Published:Saturday | May 5, 2018 | 12:00 AM
Demonstrators carry posters criticising Russian President Vladimir Putin during a massive protest rally in St Petersburg yesterday.

MOSCOW (AP):

Russians angered by the impending inauguration of Vladimir Putin to a new term as president protested yesterday in scores of cities across the country - and police responded by reportedly arresting more than 1,000 of them.

Among those arrested was protest organiser Alexei Navalny, the anti-corruption campaigner who is Putin's most prominent foe.

Police seized Navalny by the arms and legs and carried the thrashing activist from Moscow's Pushkin Square, where thousands were gathered for an unauthorised protest.

Police also used batons against protesters who chanted "Putin is a thief!" and "Russia will be free!"

Demonstrations under the slogan 'He is not our tsar' took place throughout the country, from Yakutsk in the far northeast to St Petersburg and Kaliningrad on the fringes of Europe.

The protests demonstrated that Navalny's opposition, although considered beleaguered by officials and largely ignored by state-controlled television, has sizeable support in much of the country.

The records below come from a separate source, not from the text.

DFT results

Calculations on Ga3P2As (P3m1, trigonal) with GW (G0W0 from PBE) (remark: doubtful: the step to a band edge, which was taken from another method's bands, may not hold here) yield a theoretical bandgap of 1.69 eV.

With r²SCAN, we obtain for KBaI3 (P4/mbm, tetragonal) a theoretical minimum direct band gap of 3.905 eV.

Calculations on tantalum (Im-3m, cubic) with LAK yield a V/N of 19.0 Å³/atom. As measured, it has a volume of 18.01 Å³/atom (diffraction).

Calculations on Y3AlO6 (R3, rhombohedral) with PBEsol (remark: doubtful) yield a directionally averaged hole effective mass (harmonic mean) of 2.154 m_0.

Calculations on Ti2V3Mo3 (Pmm2, orthorhombic) with PET-OMat-S (machine-learned potential) yield a V/N of 15.1 Å³/atom.

Calculations on Fe9NiPtPd (Pm, monoclinic) with PET-OMat-S (machine-learned potential) yield a G_VRH of 42.76 GPa, a modulus of elasticity (Hill average) of 116.6 GPa, a Hill-averaged Poisson ratio of 0.363, an aggregate compressional wave velocity V_P of 4.565 km s⁻¹, a shear sound speed (polycrystalline) of 2.116 km s⁻¹ and a Debye temperature Θ_D from the average sound velocity of 305.8 K.

With MACE-MPA-0 (machine-learned potential), we obtain for an atomically thin sheet of WMoSe4 (+1.5% uniaxial strain in its plane, at right angles to a shortest lattice vector) (remark: without LO-TO splitting) an ω_max(Γ) of 314 cm⁻¹.

Calculations on Ni6TlAlN2 (P4/mmm) with MACE-MPA-0 (machine-learned potential) yield a V/N of 11.4 Å³/atom.

With PET-OMat-S (machine-learned potential), we obtain for Cd2Hg2S3Te (P3m1, trigonal) (remark: without LO-TO splitting) an ω_max(Γ) of 270 cm⁻¹.

Calculations on antifluorite Na2S (Fm-3m) (+1.6% biaxial strain in the (001) plane) with PET-OMat-S (machine-learned potential) (remark: without LO-TO splitting) yield an ω_max(Γ) of 185 cm⁻¹.

Calculations on LuYAl2O6 (Imm2, orthorhombic) with HSE06 yield a theoretical bandgap of 6.16 eV.

With PET-MAD-S 1.6 (machine-learned potential), we obtain for ZrTiSi2 (Cmmm, orthorhombic) a bulk modulus B_0 of 113 GPa.

With PBEsol, we obtain for CsKOs4O12 (I-4m2, tetragonal) a mass density of 7.256 g/cm³ and a mean nearest-neighbour distance of 2.024 Å.

Calculations on an atomically thin sheet of indium monoselenide with PBE yield an in-plane ⟨Y_2D⟩ of 47.15 N/m.

With PBE, we obtain for Li6O2ClBr (P4/mmm, tetragonal) an elastic modulus C33 of 88.75 GPa, an elastic modulus C44 of 44.46 GPa, a Hill-averaged Poisson ratio of 0.208, an aggregate compressional wave velocity V_P of 6.264 km s⁻¹, a shear sound speed (polycrystalline) of 3.803 km s⁻¹ and a Debye temperature Θ_D from the average sound velocity of 543.5 K.

With PBE, we obtain for an atomically thin sheet of Ga3Se2S (remark: doubtful) an electron affinity of 3.91 eV.

Calculations on Zr4Nb2C3N3 (P3m1, trigonal) with PBEsol yield an enthalpy of formation of -1.32 eV atom⁻¹.

With PBE, we obtain for cubic rubidium sulfide a lattice constant a of 7.835 Å, a mass density of 2.803 g/cm³, a mean nearest-neighbour distance of 3.393 Å, a distance from sulfur to the closest atom in its first coordination shell of 3.393 Å and a maximum first-shell bond length around sulfur of 3.393 Å. Experimentally, it has a = 7.665 Å (fluorite or antifluorite type) and a density of 2.91 g/cm³ (293 K).

With LAK, we obtain for wurtzite GaN (P63mc) (+3% biaxial strain in the (11-20) plane) a strain energy of 22.91 meV atom⁻¹ and an average in-plane stress (tensile positive) of 11.11 GPa.

With HSE06@PBE, we obtain for Ge2SbAsTe5 (P3m1, trigonal) (remark: doubtful: the step to a band edge, which was taken from another method's bands, may not hold here) a theoretical bandgap of 0.34 eV.

With PBEsol, we obtain for ScYO3 (R32) a V/N of 12.9 Å³/atom.

Calculations on MnFe2Ni3 (P4/mmm, tetragonal) (+0.8% biaxial strain in the (001) plane) with PET-OMat-S (machine-learned potential) yield a V/N of 11.4 Å³/atom.

Calculations on Zr2GeSiO8 (I-4) (-1% uniaxial strain along [100]) with rigid-ion Morse (force field) yield a strain energy of 1.202 meV atom⁻¹ and a uniaxial stress (tension positive) of -3.732 GPa.

With PET-OMAD-S+D3(BJ) (machine-learned potential), we obtain for MoSSe (P-6m2, hexagonal) (P-6m2 order with 5% unlike pairs) a relative energy E_rel (reference: P3m1 ordering) of 2.429 meV atom⁻¹.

Simulation summary

According to PBEsol, a sulfur substitutional on nitrogen (SN) in tetragonal Ca2PtAuN (P4/mmm) (1 in 8) has a substitution energy E_sub of 0.08 eV.
At the HSE06 level, a phosphorus substitutional on sulfur (PS) (site 5 of 5) in monoclinic ordered CdS0.625Te0.375 (Cm) (1 in 10) (remark: doubtful: it includes the strain energy of another functional's geometry) shows a substitution energy E_sub of 2.26 eV.
According to r2SCAN+D3(BJ)-ATM, a fluorine substitutional on oxygen (FO) (next to 1 H and 1 P) in ferroelectric RDP (RDP) (1 in 16) has a substitution energy E_sub of 3.35 eV.
According to PBEsol, Ti substituting for Hf in Hf2Zr3Sb3 (P63/mcm) (1 in 8) has a substitution energy E_sub of -0.19 eV.
According to PBEsol, a molybdenum substitutional on chromium (MoCr) in tetragonal CrAl3 (I4/mmm) (1 in 8) has a substitution energy E_sub of -0.52 eV.
At the GAM level, In substituting for Cu (site 1 of 2) in Sr2Cu3O5 (Cmmm) (1 in 12) (remark: doubtful: it includes the strain energy of another functional's geometry) shows a substitution energy E_sub of -1.33 eV.
According to r2SCAN+D3(BJ), Ca substituting for Rb in Rb2LiInF6 (Fm-3m) (1 in 8) has a substitution energy E_sub of 0.15 eV.
At the r2SCAN+rVV10 level, a palladium substitutional on silicon (PdSi) in A15 trimolybdenum silicide (Pm-3n) (1 in 8) shows a substitution energy E_sub of 1.48 eV.
According to r2SCAN+rVV10, Ni substituting for Nb in Nb3S4 (P63/m) (1 in 12) (remark: doubtful: it includes the strain energy of another functional's geometry) has a substitution energy E_sub of 2.21 eV.
At the r2SCAN+D3(BJ)+SOC level, a zinc substitutional on gallium (ZnGa) (site 1 of 3) in hexagonal ordered In0.25Ga0.75Te (P63mc) (1 in 18) (remark: doubtful: it includes the strain energy of another functional's geometry) shows a substitution energy E_sub of 0.35 eV.
According to HSE06, an indium substitutional on zinc (InZn) in hexagonal SrPtZn (P-6m2) (1 in 8) has a substitution energy E_sub of 0.12 eV.
At the SevenNet-0 (machine-learned potential) level, an iridium substitutional on chromium (IrCr) in B1 chromium mononitride (1 in 16) (remark: not the ground state) shows a substitution energy E_sub of 3.99 eV.
According to r²SCAN, an indium substitutional on aluminum (InAl) in tetragonal LaAg3Al (I4mm) (1 in 5) has a substitution energy E_sub of 0.06 eV.
At the vdW-DF2 level, Sb substituting for Se in Te2Se (R3m) (1 in 16) (remark: doubtful: it includes the strain energy of another functional's geometry) shows a substitution energy E_sub of 0.72 eV.
According to HSE06, Ge substituting for Si (site 1 of 3) in Co2MoSi3 (R3m) (1 in 12) (remark: doubtful: it includes the strain energy of another functional's geometry) has a substitution energy E_sub of 0.57 eV.
According to HSE06, an indium substitutional on tantalum (InTa) in monoclinic TaTe4 (tantalum tetratelluride) (C2/c) (1 in 6) (remark: doubtful: it includes the strain energy of another functional's geometry) has a substitution energy E_sub of 1.97 eV.
At the HSE06 level, a silicon substitutional on nitrogen (SiN) (site 1 of 4) in monoclinic ordered In0.25Al0.75N (P21) (1 in 16) shows a substitution energy E_sub of 6.87 eV.
At the r2SCAN+D3(BJ)+SOC level, V substituting for Mo (next to 2 S, 3 Se and 1 Te) in Mo4S2Se5Te (Pm) (1 in 16) (remark: doubtful: it includes the strain energy of another functional's geometry) shows a substitution energy E_sub of -0.04 eV.
At the r²SCAN level, a silver substitutional on indium (AgIn) in rhombohedral Zr2InC (R-3m) (1 in 7) shows a substitution energy E_sub of 1.11 eV.
At the r2SCAN+SOC level, an aluminum substitutional on silicon (AlSi) (site 5 of 7) in rhombohedral ordered Ge0.0625Si0.9375 (R3) (1 in 30) shows a substitution energy E_sub of 0.40 eV.
At the r²SCAN level, a bismuth substitutional on tantalum (BiTa) in beta-ditantalum nitride (1 in 18) shows a substitution energy E_sub of 5.43 eV.
According to r2SCAN+rVV10, a magnesium substitutional on indium (MgIn) (12-fold site) in tetragonal LaFeIn5 (P4/mmm) (1 in 20) (remark: not the ground state) has a substitution energy E_sub of 0.25 eV.
According to HSE06, a calcium substitutional on strontium (CaSr) in orthorhombic SrAuAg (Pnma) (1 in 8) (remark: doubtful: it includes the strain energy of another functional's geometry) has a substitution energy E_sub of 0.09 eV.
According to PBEsol, an iron substitutional on indium (FeIn) in delafossite silver indium oxide (1 in 7) has a substitution energy E_sub of 1.51 eV.
According to r2SCAN+rVV10, a manganese substitutional on copper (MnCu) in tetragonal Ru2NiCu (P4/mmm) (1 in 9) (remark: doubtful: the cells may be in different spin or electronic states, so their differences needn't come from the stated change) has a substitution energy E_sub of -1.06 eV.
According to PBEsol, a phosphorus substitutional on arsenic (P_As) in tetragonal VPd5As (P4/mmm) (1 in 4) has a substitution energy E_sub of -0.57 eV.
At the MACE-MPA-0+D3(BJ) (machine-learned potential) level, Ag substituting for Hg (site 2 of 3) in Hg3Zn2Se5 (Cm) (1 in 9) shows a substitution energy E_sub of 0.36 eV.
At the r2SCAN+SOC level, a zirconium substitutional on scandium (ZrSc) in tetragonal ScPdIn5 (P4/mmm) (1 in 4) (remark: doubtful: it includes the strain energy of another functional's geometry) shows a substitution energy E_sub of 0.54 eV.
At the r2SCAN-L level, a tantalum substitutional on hafnium (TaHf) in cubic MnHfF6 (Fm-3m) (1 in 4) (remark: doubtful: it includes the strain energy of another functional's geometry) shows a substitution energy E_sub of 4.66 eV.
At the PBEsol level, a titanium substitutional on iron (TiFe) in L12-ordered Fe3Pt (1 in 24) (remark: doubtful) shows a substitution energy E_sub of -1.51 eV.
According to HSE06, Ge substituting for In in LaInAl (P31m) (1 in 9) has a substitution energy E_sub of 0.17 eV.
At the HSE06 level, a platinum substitutional on iron (PtFe) in monoclinic Mn3FeB4 (Pm) (1 in 4) (remark: doubtful: it includes the strain energy of another functional's geometry) shows a substitution energy E_sub of 0.40 eV.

Calculated properties

Calculations on O-site S (S$_{\mathrm{O}}$) (next to 2 Ca, 1 La and 1 Nb) in calcium lanthanum niobium oxide (Ca$_{2}$LaNbO$_{6}$) in R3, No. 146 (1 in every 18 substituted) with HSE yield a mean distance from the doped site to its 4 nearest neighbours of 2.783 Å and a change in volume per atom of 4.311 %.
Calculations on B substituting for Cu (site 2 of 2) in Cu3PSe4 in Pmn21 (8.33% B) with r²SCAN (remark: doubtful: the cells may differ in a second way, such as a distortion that only some of them made, so their differences needn't come from the stated change) yield a mean distance from the doped site to its 4 nearest neighbours of 2.254 Å.
With r²SCAN, we obtain for Ga-site Pb (Pb$_{\mathrm{Ga}}$) (next to 4 As) in As$_{3}$Ga$_{4}$InP$_{2}$ in I$\bar{4}$m2, No. 119 (1 in every 20 substituted) (remark: doubtful: the k-mesh, or the interpolation on it, may be too coarse) a mean distance from the doped site to its 4 nearest neighbours of 2.718 Å.
With GGA-PBEsol, we obtain for Si-site Sn (Sn$_{\mathrm{Si}}$) in FLiO$_{4}$SiSr$_{2}$ in P2$_{1}$/m, No. 11 (1 in every 4 substituted) a mean distance from the doped site to its 4 nearest neighbours of 1.968 Å and a change in volume per atom of 4.061 %.
Calculations on Au substituting for B in AgBC4N4 in P-43m (1 in 4) with HSE yield a mean distance from the doped site to its 4 nearest neighbours of 1.987 Å and a change in volume per atom of -0.567 %.
Calculations on Sb-site Sn (Sn$_{\mathrm{Sb}}$) (site 4 of 4) in gallium aluminum antimonide (Ga$_{5}$Al$_{2}$Sb$_{7}$) in I$\bar{4}$m2, No. 119 (14.3% Sn doping) with r²SCAN (remark: doubtful: the k-mesh, or the interpolation on it, may be too coarse) yield a mean distance from the doped site to its 4 nearest neighbours of 2.693 Å.
With r²SCAN, we obtain for Se-site As (As$_{\mathrm{Se}}$) (site 1 of 3) in Se$_{5}$Sn$_{5}$Te in P$\bar{1}$, No. 2 (1 in every 15 substituted) a mean distance from the doped site to its 4 nearest neighbours of 2.856 Å.
Calculations on Hf substituting for Zr in Zr2PbO2 in I4/mmm (25% Hf) with r²SCAN (remark: doubtful) yield a mean distance from the doped site to its 4 nearest neighbours of 2.116 Å.
With r²SCAN, we obtain for Au-site Cd (Cd$_{\mathrm{Au}}$) in gold niobium telluride (Au$_{3}$NbTe$_{4}$) in P$\bar{4}$3m, No. 215 (1 in every 12 substituted) a mean distance from the doped site to its 4 nearest neighbours of 2.797 Å and a change in volume per atom of 2.061 %.
Calculations on Ge substituting for Ga (next to 4 As) in In2Ga2As3Sb in Pmm2 (1 in 8) with r²SCAN (remark: doubtful: the k-mesh, or the interpolation on it, may be too coarse) yield a mean distance from the doped site to its 4 nearest neighbours of 2.536 Å.
With r2SCAN+D3(BJ), we obtain for Cl substituting for O (site 3 of 6) in CdSn3Zn2O6 in Pm (1 in 12) (remark: doubtful: a label or description may not fit the structure that was computed) a mean distance from the doped site to its 4 nearest neighbours of 2.734 Å.
With r²SCAN, we obtain for Hg substituting for In (site 3 of 3) in Au4In5Sn3 in I-42m (20% Hg) a mean distance from the doped site to its 4 nearest neighbours of 2.954 Å.
With r²SCAN, we obtain for Ag-site Sb (Sb$_{\mathrm{Ag}}$) (site 1 of 2) in silver thioarsenate in Pmn2$_{1}$, No. 31 (1 in every 12 substituted) a mean distance from the doped site to its 4 nearest neighbours of 2.695 Å and a change in volume per atom of 0.698 %.
With r²SCAN, we obtain for O-site N (N$_{\mathrm{O}}$) in La$_{5}$OSi$_{3}$ in Fmmm, No. 69 (1 in every 4 substituted) a mean distance from the doped site to its 4 nearest neighbours of 2.353 Å and a change in volume per atom of 0.224 %.
Calculations on Cu-site Pt (Pt$_{\mathrm{Cu}}$) in AsCu$_{3}$S$_{4}$ in P$\bar{4}$3m, No. 215 (1 in every 12 substituted) with r²SCAN yield a mean distance from the doped site to its 4 nearest neighbours of 2.317 Å and a change in volume per atom of 1.110 %.
Calculations on Cd-site Cu (Cu$_{\mathrm{Cd}}$) in potassium barium cadmium telluride (K$_{2}$BaCd$_{2}$Te$_{4}$) in P$\bar{1}$, No. 2 (1 in every 6 substituted) with r²SCAN (remark: doubtful: the result may have an error that comes from the set-up or the analysis) yield a mean distance from the doped site to its 4 nearest neighbours of 2.833 Å.
Calculations on K-site Ba (Ba$_{\mathrm{K}}$) in C$_{2}$HgIKN$_{2}$ in Cmcm, No. 63 (1 in every 6 substituted) with r²SCAN yield a mean distance from the doped site to its 4 nearest neighbours of 2.836 Å and a change in volume per atom of 0.087 %.
With HSE, we obtain for Ge-site Pt (Pt$_{\mathrm{Ge}}$) (site 2 of 2) in germanium(IV) sulfide in Fdd2, No. 43 (1 in every 12 substituted) a mean distance from the doped site to its 4 nearest neighbours of 2.255 Å and a change in volume per atom of 5.607 %.
With r²SCAN, we obtain for Zn-site Sb (Sb$_{\mathrm{Zn}}$) (next to 4 S) in S$_{2}$SeZn$_{3}$ in P31m, No. 157 (16.7% Sb doping) (remark: doubtful: the cells may differ in a second way, such as a distortion that only some of them made, so their differences needn't come from the stated change) a mean distance from the doped site to its 4 nearest neighbours of 2.826 Å.
Calculations on Ge substituting for Te in Cu2HgSnTe4 in I-42m (1 in 16) with r²SCAN yield a mean distance from the doped site to its 4 nearest neighbours of 2.510 Å and a change in volume per atom of -1.586 %.
Calculations on Cu-site Ir (Ir$_{\mathrm{Cu}}$) in copper(I) tetracyanoborate in P$\bar{4}$3m, No. 215 (1 in every 4 substituted) with r²SCAN yield a mean distance from the doped site to its 4 nearest neighbours of 1.935 Å and a change in volume per atom of -3.645 %.
With r²SCAN, we obtain for Al-site Ge (Ge$_{\mathrm{Al}}$) (next to 4 P) in Al$_{6}$AsP$_{5}$ in C222, No. 21 (4.17% Ge doping) (remark: doubtful: the k-mesh, or the interpolation on it, may be too coarse) a mean distance from the doped site to its 4 nearest neighbours of 2.373 Å and a change in volume per atom of -0.344 %.
Calculations on Mg-site As (As$_{\mathrm{Mg}}$) in wurtzite-derived magnesium germanium nitride (25% As doping) with r²SCAN (remark: doubtful: the cells may differ in a second way, such as a distortion that only some of them made, so their differences needn't come from the stated change) yield a mean distance from the doped site to its 4 nearest neighbours of 2.307 Å.
Calculations on Mo-site Ag (Ag$_{\mathrm{Mo}}$) in α-molybdic oxide in Pnma, No. 62 (25% Ag doping) with r2SCAN+rVV10 yield a mean distance from the doped site to its 4 nearest neighbours of 1.979 Å and a change in volume per atom of 3.720 %.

''I think that Putin isn't worthy of leading this country. He has been doing it for 18 years and has done nothing good for it," said Moscow demonstrator Dmitry Nikitenko. "He should leave for good."

OVD-Info, an organisation that monitors political repression, said late yesterday that at least 1,029 people had been detained at demonstrations in 19 Russian cities. It said that 574 were arrested in Moscow alone.

Moscow police said that about 300 people were detained in the capital, and there was no official countrywide tally.

Navalny was to be charged with disobeying police, an offence that carries a sentence of up to 15 days, news reports said, though when he would face a judge was not immediately clear. Navalny has served several multiweek stretches in jail on similar charges.